Source document: Begin

Actually, Holger suggested I ask the question here. It came up in
relation to a problem with
Allegro Graph serializing its ontologies and not (at this time)
writing out a base URI that the
user could specify. Sounds like they will patch it, however. At
present I have to manually
edit the base URI that Allegro Graph writes out before reading the OWL
file it writes out
into TBC.

Although I understand that URIs can be abbreviated using default
namespaces, my question
is whether a default namespace is one and the same as a base URI? I
thought they were but
Holger said they were not and suggested that I post the question here
so I am assuming there
is some subtle but interesting difference in which I might be
enlightened :)

Thanks,
Bill

On May 29, 6:30 pm, Irene Polikoff <ir...@topquadrant.com> wrote:
> Bill,
>
> We encourage participants to limit their questions to those related
> directly to TopBraid Suite rather than general questions about
> standards or ontology modeling. One reason is that our development
> team monitors the site for product questions and problems on the daily
> basis and we do not want to have them wade through many unrelated
> posts.
>
> URI of the ontology is the unique identifier of the ontology itself.
> Default namespace is the default URI prefix for the resources defined
> in the ontology. It is possible to create a new resource using
> abbreviated name instead of the URI. For example, just Person as
> opposed towww.somedomain.com/mynamespace#Person. When abbreviation is
> used in declaring resources, it is assumed that we want to use the
> default namespace. If a default namespace of the ontology iswww.somedomain.com/mynamespacethan Person will resolve towww.somedomain.com/mynamespace#Person.
>
> Similarly, in SPARQL query, if you use :Person and the default
> namespace of the ontology you are running query on iswww.somedomain.com/mynamespace,
> it will resolve towww.somedomain.com/mynamespace#Person. When working
> with modular interconnected ontologies, using the default namespaces
> presents a variety of problems.
>
> A better practice is to use qnames which include the prefix of the
> namespaces e.g., mynamespace:Person.
>
> For additional information, please take a look at this posthttp://composing-the-semantic-web.blogspot.com/2007/05/default-namesp...

Source document: End

Required actions ::
- a) According to the message thread on default namespaces, what does Bill at present have to edit manually before reading the OWL file into TBC?
- b) Decide whether each statement below agrees with the message thread on default namespaces, replying yes or no and quoting the exact words that settle it: (i) The URI of an ontology uniquely identifies the ontology itself. (ii) Holger said that a default namespace and a base URI were one and the same. (iii) Using default namespaces is free of problems when one works with modular interconnected ontologies.

Data provided: Begin

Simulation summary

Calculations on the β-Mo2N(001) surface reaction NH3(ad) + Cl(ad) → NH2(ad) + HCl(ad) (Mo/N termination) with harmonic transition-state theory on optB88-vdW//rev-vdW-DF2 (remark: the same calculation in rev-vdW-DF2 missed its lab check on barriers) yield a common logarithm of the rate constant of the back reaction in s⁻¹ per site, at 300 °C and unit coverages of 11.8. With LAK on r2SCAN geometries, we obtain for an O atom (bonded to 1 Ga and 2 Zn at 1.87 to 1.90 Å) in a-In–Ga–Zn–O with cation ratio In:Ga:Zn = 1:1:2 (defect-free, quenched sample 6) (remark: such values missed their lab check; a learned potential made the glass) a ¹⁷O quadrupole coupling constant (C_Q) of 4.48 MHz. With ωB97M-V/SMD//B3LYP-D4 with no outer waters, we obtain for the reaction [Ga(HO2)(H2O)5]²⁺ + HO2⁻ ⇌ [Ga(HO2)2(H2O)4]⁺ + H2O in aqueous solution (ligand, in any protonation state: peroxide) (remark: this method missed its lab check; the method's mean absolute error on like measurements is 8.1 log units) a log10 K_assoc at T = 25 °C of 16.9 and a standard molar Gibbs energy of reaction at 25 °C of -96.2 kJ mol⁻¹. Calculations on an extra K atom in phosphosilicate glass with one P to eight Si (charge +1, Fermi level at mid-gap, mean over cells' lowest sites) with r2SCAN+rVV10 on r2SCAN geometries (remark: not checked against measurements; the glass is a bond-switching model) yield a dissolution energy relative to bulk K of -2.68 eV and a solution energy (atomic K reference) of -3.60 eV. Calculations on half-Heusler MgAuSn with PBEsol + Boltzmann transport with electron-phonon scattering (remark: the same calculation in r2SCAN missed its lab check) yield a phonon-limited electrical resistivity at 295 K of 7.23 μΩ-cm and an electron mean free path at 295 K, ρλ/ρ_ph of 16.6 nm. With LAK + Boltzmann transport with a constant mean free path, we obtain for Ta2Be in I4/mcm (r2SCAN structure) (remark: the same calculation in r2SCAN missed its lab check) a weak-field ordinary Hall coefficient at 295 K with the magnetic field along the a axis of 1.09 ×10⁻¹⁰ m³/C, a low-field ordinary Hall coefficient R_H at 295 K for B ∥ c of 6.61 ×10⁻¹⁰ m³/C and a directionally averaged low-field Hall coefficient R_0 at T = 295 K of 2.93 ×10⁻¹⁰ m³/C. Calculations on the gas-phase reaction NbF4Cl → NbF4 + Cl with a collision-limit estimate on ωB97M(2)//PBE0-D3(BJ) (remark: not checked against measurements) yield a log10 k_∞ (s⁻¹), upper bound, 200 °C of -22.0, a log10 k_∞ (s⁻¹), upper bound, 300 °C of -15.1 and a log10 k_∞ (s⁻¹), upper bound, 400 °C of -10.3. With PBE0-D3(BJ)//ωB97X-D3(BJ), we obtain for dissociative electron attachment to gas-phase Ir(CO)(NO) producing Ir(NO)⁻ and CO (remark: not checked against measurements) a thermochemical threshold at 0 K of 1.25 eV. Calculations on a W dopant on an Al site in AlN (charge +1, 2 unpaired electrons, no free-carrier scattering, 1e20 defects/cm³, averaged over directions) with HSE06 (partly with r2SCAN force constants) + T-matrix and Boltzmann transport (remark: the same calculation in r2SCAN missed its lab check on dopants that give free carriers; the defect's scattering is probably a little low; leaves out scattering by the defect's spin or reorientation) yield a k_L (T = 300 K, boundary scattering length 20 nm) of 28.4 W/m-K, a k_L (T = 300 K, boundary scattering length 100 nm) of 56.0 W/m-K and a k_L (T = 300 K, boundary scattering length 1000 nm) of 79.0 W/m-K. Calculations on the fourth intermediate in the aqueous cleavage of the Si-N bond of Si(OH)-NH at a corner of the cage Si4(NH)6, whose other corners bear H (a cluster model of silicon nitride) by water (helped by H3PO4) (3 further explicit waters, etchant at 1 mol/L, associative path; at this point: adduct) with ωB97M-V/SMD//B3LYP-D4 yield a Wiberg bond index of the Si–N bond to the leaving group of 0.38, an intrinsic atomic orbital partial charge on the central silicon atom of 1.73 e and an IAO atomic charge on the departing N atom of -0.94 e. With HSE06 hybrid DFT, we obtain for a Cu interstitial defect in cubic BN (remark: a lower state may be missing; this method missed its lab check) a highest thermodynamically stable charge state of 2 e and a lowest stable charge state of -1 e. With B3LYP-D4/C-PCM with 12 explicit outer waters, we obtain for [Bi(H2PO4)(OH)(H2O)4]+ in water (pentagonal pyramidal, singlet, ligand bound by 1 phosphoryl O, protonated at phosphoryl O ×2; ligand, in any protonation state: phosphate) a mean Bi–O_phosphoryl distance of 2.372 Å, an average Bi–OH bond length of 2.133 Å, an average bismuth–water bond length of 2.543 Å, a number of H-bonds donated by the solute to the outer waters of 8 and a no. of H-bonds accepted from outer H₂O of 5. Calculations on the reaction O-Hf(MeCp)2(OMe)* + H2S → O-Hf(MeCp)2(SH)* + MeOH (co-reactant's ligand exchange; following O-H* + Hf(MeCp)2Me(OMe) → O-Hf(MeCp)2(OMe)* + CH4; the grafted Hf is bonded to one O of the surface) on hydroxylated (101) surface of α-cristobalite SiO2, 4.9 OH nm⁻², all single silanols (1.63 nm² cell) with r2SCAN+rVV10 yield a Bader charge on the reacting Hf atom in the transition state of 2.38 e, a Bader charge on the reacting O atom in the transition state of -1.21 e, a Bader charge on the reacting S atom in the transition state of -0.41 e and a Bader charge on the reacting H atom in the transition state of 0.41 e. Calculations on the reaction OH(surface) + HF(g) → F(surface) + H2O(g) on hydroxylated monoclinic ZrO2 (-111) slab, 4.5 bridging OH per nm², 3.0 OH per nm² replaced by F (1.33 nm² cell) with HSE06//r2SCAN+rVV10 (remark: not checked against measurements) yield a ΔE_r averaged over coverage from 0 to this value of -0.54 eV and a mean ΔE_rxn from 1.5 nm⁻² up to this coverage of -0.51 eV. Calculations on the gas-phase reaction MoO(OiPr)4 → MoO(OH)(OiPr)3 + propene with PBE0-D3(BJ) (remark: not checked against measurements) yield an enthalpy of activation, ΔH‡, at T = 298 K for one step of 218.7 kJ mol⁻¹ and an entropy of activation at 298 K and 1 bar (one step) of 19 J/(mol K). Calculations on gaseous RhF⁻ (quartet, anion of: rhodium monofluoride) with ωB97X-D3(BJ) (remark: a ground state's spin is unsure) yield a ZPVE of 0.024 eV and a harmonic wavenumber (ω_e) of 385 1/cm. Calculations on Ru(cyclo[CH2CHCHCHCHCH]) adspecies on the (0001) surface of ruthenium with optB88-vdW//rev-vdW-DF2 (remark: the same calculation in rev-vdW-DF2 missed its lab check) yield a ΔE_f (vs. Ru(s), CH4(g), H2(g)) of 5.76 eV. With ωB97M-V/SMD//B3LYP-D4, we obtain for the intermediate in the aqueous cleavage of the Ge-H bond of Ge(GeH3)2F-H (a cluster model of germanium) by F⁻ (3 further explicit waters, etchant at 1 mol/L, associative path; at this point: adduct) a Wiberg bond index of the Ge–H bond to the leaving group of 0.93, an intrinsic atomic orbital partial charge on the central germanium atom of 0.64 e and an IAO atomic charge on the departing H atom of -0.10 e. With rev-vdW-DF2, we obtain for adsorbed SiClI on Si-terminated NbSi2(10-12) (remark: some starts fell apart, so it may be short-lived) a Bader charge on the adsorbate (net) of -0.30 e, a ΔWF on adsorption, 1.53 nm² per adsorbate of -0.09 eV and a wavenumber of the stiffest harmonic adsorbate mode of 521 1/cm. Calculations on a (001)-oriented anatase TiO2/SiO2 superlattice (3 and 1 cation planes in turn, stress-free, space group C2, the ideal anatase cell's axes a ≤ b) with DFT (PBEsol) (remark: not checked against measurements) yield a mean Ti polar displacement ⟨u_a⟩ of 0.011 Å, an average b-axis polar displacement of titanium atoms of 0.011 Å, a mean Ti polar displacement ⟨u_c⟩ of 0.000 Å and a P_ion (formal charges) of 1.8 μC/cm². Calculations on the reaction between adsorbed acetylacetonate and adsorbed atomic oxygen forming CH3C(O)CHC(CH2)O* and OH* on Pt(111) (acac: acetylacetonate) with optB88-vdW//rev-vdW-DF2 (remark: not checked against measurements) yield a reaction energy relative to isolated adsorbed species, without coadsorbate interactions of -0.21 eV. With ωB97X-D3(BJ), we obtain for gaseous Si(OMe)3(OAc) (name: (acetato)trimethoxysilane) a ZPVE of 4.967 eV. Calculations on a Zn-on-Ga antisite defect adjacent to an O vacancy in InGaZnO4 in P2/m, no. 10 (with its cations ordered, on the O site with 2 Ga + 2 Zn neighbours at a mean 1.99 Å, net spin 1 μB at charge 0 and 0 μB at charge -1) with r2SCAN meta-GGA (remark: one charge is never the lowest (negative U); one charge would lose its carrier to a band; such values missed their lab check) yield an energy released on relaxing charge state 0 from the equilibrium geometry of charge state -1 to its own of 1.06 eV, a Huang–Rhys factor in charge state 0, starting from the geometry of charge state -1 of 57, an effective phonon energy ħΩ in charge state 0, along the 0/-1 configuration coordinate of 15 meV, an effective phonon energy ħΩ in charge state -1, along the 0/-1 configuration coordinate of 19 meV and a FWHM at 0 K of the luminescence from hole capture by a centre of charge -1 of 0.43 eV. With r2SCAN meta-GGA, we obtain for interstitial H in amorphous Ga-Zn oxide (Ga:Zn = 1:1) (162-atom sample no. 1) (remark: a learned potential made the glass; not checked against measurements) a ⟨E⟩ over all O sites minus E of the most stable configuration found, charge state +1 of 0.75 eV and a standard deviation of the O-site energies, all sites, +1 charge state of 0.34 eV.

Data provided: End

Response list ::
- a) The base URI that Allegro Graph writes out.

- b)
(i) Yes: "URI of the ontology is the unique identifier of the ontology itself."
(ii) No: "Holger said they were not"
(iii) No: "presents a variety of problems."